(Required action):
Read the detailed description of the traffic management system and answer these questions.
1. What two examples of information about the state of the vehicle are given?
2. In what two ways may a connected vehicle implement the driving instructions it receives?
3. In which lane are the connected vehicles that the system may identify and send instructions to once it has identified a vehicle queue?

Selected excerpt START

DETAILED DESCRIPTION

The embodiments disclosed herein include a traffic management system for integrated congestion mitigation for freeway non-recurring queue avoidance. It is expected that the number of connected vehicles on the road (both human driven and autonomous) will increase around the world in the next several decades. A connected vehicle is able to communicate remotely with systems outside of the vehicle (e.g., a traffic management system or other vehicles). In particular, a connected vehicle may communicate with a traffic management system.

A connected vehicle may collect a variety of data from sensors and other on-board equipment. This data may include information about the state of the vehicle (e.g., speed, trajectory, and the like). The connected vehicle may also collect data external to the vehicle. For example, vehicle sensors may determine positions, speeds, and trajectories of other vehicles on the road. Vehicle sensors may also collect data about weather, road conditions, or other factors.

Autonomous vehicles may use data collected by vehicle sensors to perform autonomous driving. However, connected vehicles (either autonomous or human-driven) may also transmit collected data to a traffic management system. A traffic management system may receive data from a plurality of connected vehicles. Thus, the traffic management system may determine an overall traffic state on a particular road or within a particular geographic area based on data received from multiple connected vehicles.

Because the traffic management system may receive data from multiple connected vehicles, the traffic management system may determine a more accurate picture of an overall traffic environment than any individual connected vehicle. Furthermore, the traffic management system may determine driving instructions that may be performed by one or more of the connected vehicles to improve overall traffic flow or satisfy other goals or constraints. For example, the traffic management system may determine that traffic flow would be improved if certain vehicles would perform a lane change, adjust their speed, or perform other driving actions.

Accordingly, the traffic management system may determine driving instructions for one or more connected vehicles and may transmit the determined driving instructions to each of the appropriate vehicles. Each connected vehicle that receives driving instructions from the traffic management system may then implement the received driving instructions (either autonomously or by presenting the driving instructions to a human driver). Thus, the overall traffic flow may be improved.

In embodiments disclosed herein, connected vehicles may collect sensor data to detect vehicles in different lanes of a multi-lane road (e.g., a freeway or expressway). The connected vehicles may transmit the collected sensor data to a traffic management system (e.g., a server). After receiving sensor data from one or more connected vehicles, the traffic management system may identify a vehicle queue in one or more lanes of the multi-lane road, based on the sensor data. The traffic management system may then identify one or more connected vehicles in a lane adjacent to a lane having a vehicle queue and may transmit instructions to the identified connected vehicles to cause those vehicles to adjust their driving behavior (e.g., slowing down) such that vehicles in the lane with the vehicle queue may more easily change lanes into the adjacent lane. This may reduce the number of vehicles in the queue and increase overall traffic flow.

Selected excerpt END
Material provided START

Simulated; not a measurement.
{"series": "Core levels after adsorption of CH2 on bare silicides and aluminides", "what_changes": "the compound", "about": "These values are gathered from the members' own records, and the series may have further members that aren't given here. A pair of members is compared in the methods that have both. The methods disagree on it if two put it in opposite orders, each by more than any stated margin, and it's otherwise too close to tell if one is within that margin. Signs are counted likewise. A percentage is null where the mean size is within the margin. Agreement between methods doesn't show that they're right.", "quantities": [{"quantity": "C 1s binding energy from the Fermi level, in eV", "methods_and_checks": ["Plane-wave PAW DFT in VASP 6.6.1, as the difference of total energies with and without a core hole, corrected on a surface for the hole's periodic images. Each functional takes the same structure, which r²SCAN+rVV10 in our DFT code relaxed, mostly from a learned potential's proposal. Each element's binding energies are tied to one measured line, so the functionals' agreement on their size shows little, and it's their changes between members that test them. A member with unlike atoms of an element gives the sort that its note names. Outside metals each face has its own zero, its vacuum level, so a change of binding energy between faces includes that of their potentials, and spectra wouldn't show it as it stands. Members can differ in their site and coverage, and their own records have the known errors."], "members": [{"member": "bare CoSi₂(111), ending in a Si–Co–Si trilayer", "note": "1s of C in CH2, bonded to 2 H, and to Si and Co of the surface; its sort is unchecked against measurements", "r²SCAN": 282.4, "RPBE": 282.53, "PBEsol": 282.66}, {"member": "bare NiAl(110)", "note": "1s of C in CH2, bonded to 2 H, and to 2 Ni and Al of the surface; its sort is unchecked against measurements", "r²SCAN": 283.0, "RPBE": 283.11, "PBEsol": 283.25}, {"member": "bare RuAl(110)", "note": "1s of C in CH2, bonded to 2 H, and to 2 Ru and Al of the surface; its sort is unchecked against measurements", "r²SCAN": 283.09, "RPBE": 283.19, "PBEsol": 283.3}], "agreement": {"margin": 0.1, "all methods": {"on_each_member's_sign": {"agree": 3, "disagree": 0}, "on_each_pair's_order": {"agree": 2, "disagree": 0, "too_close_to_tell": 1}}, "RPBE against r²SCAN": {"on_each_member's_sign": {"agree": 3, "disagree": 0}, "on_each_pair's_order": {"agree": 2, "disagree": 0, "too_close_to_tell": 1}, "mean_difference": 0.113, "mean_absolute_difference_as_percent_of_the_mean_size": 0.0, "mean_absolute_difference_in_changes_between_members_as_percent_of_their_mean_size": 4.3}, "PBEsol against r²SCAN": {"on_each_member's_sign": {"agree": 3, "disagree": 0}, "on_each_pair's_order": {"agree": 2, "disagree": 0, "too_close_to_tell": 1}, "mean_difference": 0.24, "mean_absolute_difference_as_percent_of_the_mean_size": 0.1, "mean_absolute_difference_in_changes_between_members_as_percent_of_their_mean_size": 7.2}}}, {"quantity": "shift from the substrate's own line, of a surface atom that the species has changed, in eV", "methods_and_checks": ["Plane-wave PAW DFT in VASP 6.6.1, as the difference of total energies with and without a core hole, corrected on a surface for the hole's periodic images. Each functional takes the same structure, which r²SCAN+rVV10 in our DFT code relaxed, mostly from a learned potential's proposal. Each element's binding energies are tied to one measured line, so the functionals' agreement on their size shows little, and it's their changes between members that test them. A member with unlike atoms of an element gives the sort that its note names. Outside metals each face has its own zero, its vacuum level, so a change of binding energy between faces includes that of their potentials, and spectra wouldn't show it as it stands. Members can differ in their site and coverage, and their own records have the known errors."], "members": [{"member": "bare CoSi₂(111), ending in a Si–Co–Si trilayer", "note": "2p3/2 of surface Co bonded to 7 Si, and to C of the species; its sort is unchecked against measurements", "r²SCAN": -0.17, "RPBE": -0.17, "PBEsol": -0.16}, {"member": "bare NiAl(110)", "note": "2p3/2 of surface Ni bonded to 6 Al and 4 Ni, and to C of the species; its sort is unchecked against measurements", "r²SCAN": -0.07, "RPBE": -0.09, "PBEsol": -0.09}, {"member": "bare RuAl(110)", "note": "3d5/2 of surface Ru bonded to 6 Al and 4 Ru, and to C of the species; its sort is unchecked against measurements", "r²SCAN": 0.3, "RPBE": 0.27, "PBEsol": 0.27}], "agreement": {"margin": 0.1, "all methods": {"on_each_member's_sign": {"agree": 2, "disagree": 0, "too_close_to_tell": 1}, "on_each_pair's_order": {"agree": 2, "disagree": 0, "too_close_to_tell": 1}}, "RPBE against r²SCAN": {"on_each_member's_sign": {"agree": 2, "disagree": 0, "too_close_to_tell": 1}, "on_each_pair's_order": {"agree": 2, "disagree": 0, "too_close_to_tell": 1}, "mean_difference": -0.0167, "mean_absolute_difference_as_percent_of_the_mean_size": 9.3, "mean_absolute_difference_in_changes_between_members_as_percent_of_their_mean_size": 6.4}, "PBEsol against r²SCAN": {"on_each_member's_sign": {"agree": 2, "disagree": 0, "too_close_to_tell": 1}, "on_each_pair's_order": {"agree": 2, "disagree": 0, "too_close_to_tell": 1}, "mean_difference": -0.0133, "mean_absolute_difference_as_percent_of_the_mean_size": 11.1, "mean_absolute_difference_in_changes_between_members_as_percent_of_their_mean_size": 8.5}}}]}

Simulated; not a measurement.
{"series": "Ions by the loss of NCO from MCl3(NCO), in the gas", "what_changes": "the central atom, M", "about": "These values are gathered from the members' own records, and the series may have further members that aren't given here. A pair of members is compared in the methods that have both. The methods disagree on it if two put it in opposite orders, each by more than any stated margin, and it's otherwise too close to tell if one is within that margin. Signs are counted likewise. A percentage is null where the mean size is within the margin. Agreement between methods doesn't show that they're right.", "quantities": [{"quantity": "the threshold at 0 K of dissociative attachment, with the electron on what is lost, in eV", "methods_and_checks": ["A threshold is the least energy that an electron has to bring for the parts at rest, with no barrier or resonance calculated, and a negative one means that the step gives out energy. Single points in PySCF, in a triple-zeta basis with diffuse functions (quadruple zeta for CCSD(T)), on ωB97X-D3(BJ) structures, with a shared spin–orbit shift and, unless the value is vertical, zero-point energy. A member may never have been made. Thresholds of attachment aren't checked against measurements."], "members": [{"member": "e⁻ + TiCl3(NCO) → TiCl3 + NCO⁻", "ωB97M-V": 0.27, "PBE0-D3(BJ)": 0.56, "r²SCAN-D4": 0.87, "B2GP-PLYP-D3(BJ)": 0.71}, {"member": "e⁻ + ZrCl3(NCO) → ZrCl3 + NCO⁻", "ωB97M-V": 1.48, "PBE0-D3(BJ)": 1.58, "r²SCAN-D4": 1.62, "B2GP-PLYP-D3(BJ)": 1.61}, {"member": "e⁻ + HfCl3(NCO) → HfCl3 + NCO⁻", "ωB97M-V": 1.94, "PBE0-D3(BJ)": 1.99, "r²SCAN-D4": 2.02, "B2GP-PLYP-D3(BJ)": 2.03}, {"member": "e⁻ + VCl3(NCO) → VCl3 + NCO⁻", "ωB97M-V": -0.5, "PBE0-D3(BJ)": -0.2, "r²SCAN-D4": 0.19, "B2GP-PLYP-D3(BJ)": 0.03}, {"member": "e⁻ + SiCl3(NCO) → SiCl3 + NCO⁻", "ωB97M-V": 1.63, "PBE0-D3(BJ)": 1.53, "r²SCAN-D4": 1.48, "B2GP-PLYP-D3(BJ)": 1.56, "CCSD(T)": 1.55}, {"member": "e⁻ + GeCl3(NCO) → GeCl3 + NCO⁻", "ωB97M-V": 0.37, "PBE0-D3(BJ)": 0.39, "r²SCAN-D4": 0.33, "B2GP-PLYP-D3(BJ)": 0.44}, {"member": "e⁻ + SnCl3(NCO) → SnCl3 + NCO⁻", "ωB97M-V": -0.01, "PBE0-D3(BJ)": -0.01, "r²SCAN-D4": -0.06, "B2GP-PLYP-D3(BJ)": 0.0}], "agreement": {"margin": 0.05, "all methods": {"on_each_member's_sign": {"agree": 5, "disagree": 1, "too_close_to_tell": 1}, "on_each_pair's_order": {"agree": 18, "disagree": 3}}, "PBE0-D3(BJ) against ωB97M-V": {"on_each_member's_sign": {"agree": 6, "disagree": 0, "too_close_to_tell": 1}, "on_each_pair's_order": {"agree": 19, "disagree": 1, "too_close_to_tell": 1}, "mean_difference": 0.0943, "mean_absolute_difference_as_percent_of_the_mean_size": 13.9, "mean_absolute_difference_in_changes_between_members_as_percent_of_their_mean_size": 15.7}, "r²SCAN-D4 against ωB97M-V": {"on_each_member's_sign": {"agree": 5, "disagree": 1, "too_close_to_tell": 1}, "on_each_pair's_order": {"agree": 18, "disagree": 3}, "mean_difference": 0.181, "mean_absolute_difference_as_percent_of_the_mean_size": 28.2, "mean_absolute_difference_in_changes_between_members_as_percent_of_their_mean_size": 33.9}, "B2GP-PLYP-D3(BJ) against ωB97M-V": {"on_each_member's_sign": {"agree": 5, "disagree": 0, "too_close_to_tell": 2}, "on_each_pair's_order": {"agree": 18, "disagree": 1, "too_close_to_tell": 2}, "mean_difference": 0.171, "mean_absolute_difference_as_percent_of_the_mean_size": 21.6, "mean_absolute_difference_in_changes_between_members_as_percent_of_their_mean_size": 23.0}}}, {"quantity": "the threshold at 0 K of dissociative ionisation, in eV", "methods_and_checks": ["A threshold is the least energy that an electron has to bring for the parts at rest, with no barrier or resonance calculated, and a negative one means that the step gives out energy. Single points in PySCF, in a triple-zeta basis with diffuse functions (quadruple zeta for CCSD(T)), on ωB97X-D3(BJ) structures, with a shared spin–orbit shift and, unless the value is vertical, zero-point energy. A member may never have been made. The check that follows covers only the members that are marked as within it. On 16 measured thresholds of dissociative ionisation (of halomethanes, three hydrides and three carbonyls), ωB97M-V is off by a mean of 0.25 eV (2.1%), which passes the limit of 3% that was set beforehand, as do its trends."], "members": [{"member": "e⁻ + TiCl3(NCO) → TiCl3⁺ + NCO + 2 e⁻", "ωB97M-V": 12.93, "PBE0-D3(BJ)": 12.95, "r²SCAN-D4": 12.89, "B2GP-PLYP-D3(BJ)": 13.06}, {"member": "e⁻ + ZrCl3(NCO) → ZrCl3⁺ + NCO + 2 e⁻", "ωB97M-V": 12.85, "PBE0-D3(BJ)": 12.81, "r²SCAN-D4": 12.74, "B2GP-PLYP-D3(BJ)": 13.03}, {"member": "e⁻ + HfCl3(NCO) → HfCl3⁺ + NCO + 2 e⁻", "ωB97M-V": 13.2, "PBE0-D3(BJ)": 13.15, "r²SCAN-D4": 13.14, "B2GP-PLYP-D3(BJ)": 13.38}, {"member": "e⁻ + SiCl3(NCO) → SiCl3⁺ + NCO + 2 e⁻", "ωB97M-V": 12.86, "PBE0-D3(BJ)": 12.89, "r²SCAN-D4": 12.81, "B2GP-PLYP-D3(BJ)": 12.99, "CCSD(T)": 12.96}, {"member": "e⁻ + GeCl3(NCO) → GeCl3⁺ + NCO + 2 e⁻", "ωB97M-V": 12.34, "PBE0-D3(BJ)": 12.33, "r²SCAN-D4": 12.28, "B2GP-PLYP-D3(BJ)": 12.5}, {"member": "e⁻ + SnCl3(NCO) → SnCl3⁺ + NCO + 2 e⁻", "ωB97M-V": 12.14, "PBE0-D3(BJ)": 12.1, "r²SCAN-D4": 12.07, "B2GP-PLYP-D3(BJ)": 12.27}], "agreement": {"margin": 0.05, "all methods": {"on_each_member's_sign": {"agree": 6, "disagree": 0}, "on_each_pair's_order": {"agree": 13, "disagree": 0, "too_close_to_tell": 2}}, "PBE0-D3(BJ) against ωB97M-V": {"on_each_member's_sign": {"agree": 6, "disagree": 0}, "on_each_pair's_order": {"agree": 14, "disagree": 0, "too_close_to_tell": 1}, "mean_difference": -0.015, "mean_absolute_difference_as_percent_of_the_mean_size": 0.2, "mean_absolute_difference_in_changes_between_members_as_percent_of_their_mean_size": 8.6}, "r²SCAN-D4 against ωB97M-V": {"on_each_member's_sign": {"agree": 6, "disagree": 0}, "on_each_pair's_order": {"agree": 14, "disagree": 0, "too_close_to_tell": 1}, "mean_difference": -0.065, "mean_absolute_difference_as_percent_of_the_mean_size": 0.5, "mean_absolute_difference_in_changes_between_members_as_percent_of_their_mean_size": 5.8}, "B2GP-PLYP-D3(BJ) against ωB97M-V": {"on_each_member's_sign": {"agree": 6, "disagree": 0}, "on_each_pair's_order": {"agree": 13, "disagree": 0, "too_close_to_tell": 2}, "mean_difference": 0.152, "mean_absolute_difference_as_percent_of_the_mean_size": 1.2, "mean_absolute_difference_in_changes_between_members_as_percent_of_their_mean_size": 6.1}}}, {"quantity": "the threshold at 0 K of dissociative attachment, with the electron on what remains, in eV", "methods_and_checks": ["A threshold is the least energy that an electron has to bring for the parts at rest, with no barrier or resonance calculated, and a negative one means that the step gives out energy. Single points in PySCF, in a triple-zeta basis with diffuse functions (quadruple zeta for CCSD(T)), on ωB97X-D3(BJ) structures, with a shared spin–orbit shift and, unless the value is vertical, zero-point energy. A member may never have been made. Thresholds of attachment aren't checked against measurements."], "members": [{"member": "e⁻ + TiCl3(NCO) → TiCl3⁻ + NCO", "note": "ωB97M-V lies 0.36 eV outside the other functionals' range for this value, so the main value is unsure. In smaller compounds of transition metals where it did so, CCSD(T) usually lay towards the others.", "ωB97M-V": 1.58, "PBE0-D3(BJ)": 1.94, "r²SCAN-D4": 2.39, "B2GP-PLYP-D3(BJ)": 2.31}, {"member": "e⁻ + ZrCl3(NCO) → ZrCl3⁻ + NCO", "note": "The methods disagree on the spin of ZrCl3⁻: the triplet is lower in PBE0-D3(BJ), by up to 0.02 eV. The relaxed ZrCl3⁻ is taken as the singlet in every method. In the reference determinant of B2GP-PLYP-D3(BJ), ZrCl3⁻ is a mixture of spins (⟨S²⟩ is 0.62, against 0.00 for a pure singlet), which makes B2GP-PLYP-D3(BJ) less sure.", "ωB97M-V": 3.54, "PBE0-D3(BJ)": 3.71, "r²SCAN-D4": 3.68, "B2GP-PLYP-D3(BJ)": 3.91}, {"member": "e⁻ + HfCl3(NCO) → HfCl3⁻ + NCO", "ωB97M-V": 4.09, "PBE0-D3(BJ)": 4.21, "r²SCAN-D4": 4.26, "B2GP-PLYP-D3(BJ)": 4.29}, {"member": "e⁻ + SiCl3(NCO) → SiCl3⁻ + NCO", "ωB97M-V": 2.08, "PBE0-D3(BJ)": 2.15, "r²SCAN-D4": 2.14, "B2GP-PLYP-D3(BJ)": 2.31, "CCSD(T)": 2.22}, {"member": "e⁻ + GeCl3(NCO) → GeCl3⁻ + NCO", "ωB97M-V": -0.02, "PBE0-D3(BJ)": 0.06, "r²SCAN-D4": -0.03, "B2GP-PLYP-D3(BJ)": 0.23}, {"member": "e⁻ + SnCl3(NCO) → SnCl3⁻ + NCO", "ωB97M-V": -0.62, "PBE0-D3(BJ)": -0.59, "r²SCAN-D4": -0.68, "B2GP-PLYP-D3(BJ)": -0.54}], "agreement": {"margin": 0.05, "all methods": {"on_each_member's_sign": {"agree": 5, "disagree": 0, "too_close_to_tell": 1}, "on_each_pair's_order": {"agree": 14, "disagree": 1}}, "PBE0-D3(BJ) against ωB97M-V": {"on_each_member's_sign": {"agree": 5, "disagree": 0, "too_close_to_tell": 1}, "on_each_pair's_order": {"agree": 15, "disagree": 0}, "mean_difference": 0.138, "mean_absolute_difference_as_percent_of_the_mean_size": 7.0, "mean_absolute_difference_in_changes_between_members_as_percent_of_their_mean_size": 5.7}, "r²SCAN-D4 against ωB97M-V": {"on_each_member's_sign": {"agree": 5, "disagree": 0, "too_close_to_tell": 1}, "on_each_pair's_order": {"agree": 14, "disagree": 1}, "mean_difference": 0.185, "mean_absolute_difference_as_percent_of_the_mean_size": 10.5, "mean_absolute_difference_in_changes_between_members_as_percent_of_their_mean_size": 14.3}, "B2GP-PLYP-D3(BJ) against ωB97M-V": {"on_each_member's_sign": {"agree": 5, "disagree": 0, "too_close_to_tell": 1}, "on_each_pair's_order": {"agree": 14, "disagree": 0, "too_close_to_tell": 1}, "mean_difference": 0.31, "mean_absolute_difference_as_percent_of_the_mean_size": 15.6, "mean_absolute_difference_in_changes_between_members_as_percent_of_their_mean_size": 10.9}}}]}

Material provided END

(Finished exercise):
1. Speed and trajectory.
2. Autonomously or by presenting the driving instructions to a human driver.
3. In a lane adjacent to a lane having a vehicle queue.